Everything begins, and everything ends. Sometimes the beginnings are hard to define, and the endings are hard to accept. Other times the beginnings are clear, and the endings are welcome.
We have a lot of beginnings and endings in our lives. Beginnings are usually easier than endings. In fact, some of us dislike endings so much that we avoid them by any means possible. How many projects have you started, and then let fade from attention, denying them a proper finish? I’ve done that so many times, I should be ashamed.
This is so common to our industry, though. Plenty of projects and even programming languages get launched, gain favor, start a buzz, and then gradually fall by the wayside, but they never really end. There are still people making a living writing COBOL. There are so few of them left, in fact, they’re probably making a better living than you and me. COBOL will only die when the last machine shuts down, or else when the last COBOL programmer does.
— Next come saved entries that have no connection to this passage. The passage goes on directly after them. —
{"formula": "NbTi₂S₂Se₄", "sg": "P3m1", "xc": "r2SCAN+D3(BJ)", "DOS near E_F (about ±0.2 eV) [states/eV per atom]": 0.398}
{"formula": "SrLaRu2Ge2", "sg": "P4mm", "case": "+2.25% shear strain between [100] and [001]", "xc": "HSE06", "DOS near E_F (about ±0.2 eV) [states/eV per atom]": 0.582, "E(ε) − E(0) [meV/atom]": 0.986, "stress in shear [GPa]": 0.612}
{"formula": "PrScSb", "sg": "I4/mmm", "xc": "r2SCAN", "DOS near E_F (about ±0.2 eV) [states/eV per atom]": 1.300, "spin polarization P close to the Fermi level [%]": 86.51, "max. atomic spin moment m_s [Bohr magnetons]": 2.347}
{"formula": "Pd₃In₂Sn₃", "sg": "R3̄m", "xc": "LDA", "DOS near E_F (about ±0.2 eV) [states/eV per atom]": 0.349}
{"formula": "MnPt4Li3", "sg": "Pmmm", "xc": "HSE06", "DOS near E_F (about ±0.2 eV) [states/eV per atom]": 0.244, "spin polarization P close to the Fermi level [%]": -4.64, "max. atomic spin moment m_s [Bohr magnetons]": 4.392}
{"formula": "MoPd₅", "sg": "P6̄2m", "xc": "MS-B86bl", "DOS near E_F (about ±0.2 eV) [states/eV per atom]": 0.988}
{"formula": "VPtTe4", "sg": "P2/m", "case": "on the lattice of TaPtTe4", "xc": "rev-vdW-DF2", "DOS near E_F (about ±0.2 eV) [states/eV per atom]": 0.603, "spin polarization P close to the Fermi level [%]": 48.49, "max. atomic spin moment m_s [Bohr magnetons]": 1.585}
{"formula": "Hg3Ag", "sg": "Pmm2", "case": "on the lattice of Au3Ag", "xc": "LDA", "DOS near E_F (about ±0.2 eV) [states/eV per atom]": 0.225}
{"formula": "Cd₄Sb₂S", "sg": "I4/mmm", "xc": "r2SCAN+D3(BJ)-ATM+SOC", "DOS near E_F (about ±0.2 eV) [states/eV per atom]": 0.323}
{"formula": "Hg2Zn2S3Te", "sg": "P4mm", "xc": "r2SCAN", "DOS near E_F (about ±0.2 eV) [states/eV per atom]": 0.139}
{"formula": "CoGa₂", "sg": "P4/mmm", "xc": "HSE06", "DOS near E_F (about ±0.2 eV) [states/eV per atom]": 0.345, "Fermi-surface average of v_F [10⁵ m/s]": 8.455}
{"formula": "CrAs₂Se₆", "sg": "R3", "xc": "rev-vdW-DF2+SOC", "DOS near E_F (about ±0.2 eV) [states/eV per atom]": 0.524, "max. atomic spin moment m_s [Bohr magnetons]": 2.472, "maximum absolute local orbital moment [Bohr magnetons]": 0.014}
{"formula": "HfTiCoIn", "sg": "P4mm", "case": "uniaxially strained by -2% along [110]", "xc": "r2SCAN", "DOS near E_F (about ±0.2 eV) [states/eV per atom]": 0.790, "Fermi-surface average of v_F [10⁵ m/s]": 2.698, "spin polarization P close to the Fermi level [%]": 4.03, "max. atomic spin moment m_s [Bohr magnetons]": 1.210}
{"formula": "Ga5N3As2", "sg": "R3m", "case": "on the lattice of Ga5N3P2", "xc": "r2SCAN", "DOS near E_F (about ±0.2 eV) [states/eV per atom]": 0.047}
{"formula": "NiCu₂", "sg": "C2/m", "case": "at 16 gigapascals", "xc": "HISS", "DOS near E_F (about ±0.2 eV) [states/eV per atom]": 0.297}
{"formula": "LaTa₂Ge₂", "sg": "I4/mmm", "case": "biaxially strained by +1.5% in the (100) plane, cell otherwise fixed", "xc": "PBEsol", "DOS near E_F (about ±0.2 eV) [states/eV per atom]": 0.342, "E(ε) − E(0) [meV/atom]": 7.324, "average in-plane normal stress (+ tensile, − compressive) [GPa]": 3.881}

We see the same dynamics at play in design. Remember drop shadows? Some day, we’ll say the same thing about flat design, even responsive design as we now understand it. Something will build from them, whether as a reaction or an evolution, be given a snappy new name (snappy names are critical to the adoption of design trends), and we’ll look back and say, “Remember…?”
But there is no standard definition of what constitutes the end of a trend. It’s probably just as well, since in the absence of such a definition, we can support a thriving industry of thinkpieces on The Death Of whatever the thinkpiecer wants to declare dead. They’re never definitive, but they do generate traffic, which generates ad revenue, which generates higher stock prices for Google.
That is, until some confluence of factors causes Google’s stock to drop, which will in turn launch a thousand breathless thinkpieces on The Death of Google. They’ll sail off toward the intellectual horizon, questionable axioms and unquestioned assumptions fluttering gaily in the hot air, following in the wakes of the fleets of thinkpieces on The Death of Apple, The Death of Microsoft, The Death of Dell, The Death of IBM, The Death of Kodak, and The Death of Digital Equipment Corporation.
If you live long enough, you start to get a sense that it’s all just a little bit of history repeating, as Shirley Bassey once put it. The towering crises of youth, both the personal and global, are eventually seen to be iterations on a long-running theme. When our elders say that youth is wasted on the young, a big part of that observation is the realization that the time of life at which you are the most energetic is also the time in which you’re most likely to expend all that energy taking everything so damn seriously, as if the world is coming to an end.
Which it will, at some point. Everything does.
The best we can hope for is that an ending comes at the right time, for the right reasons. We don’t always have the ability to make that happen. Other times, we do.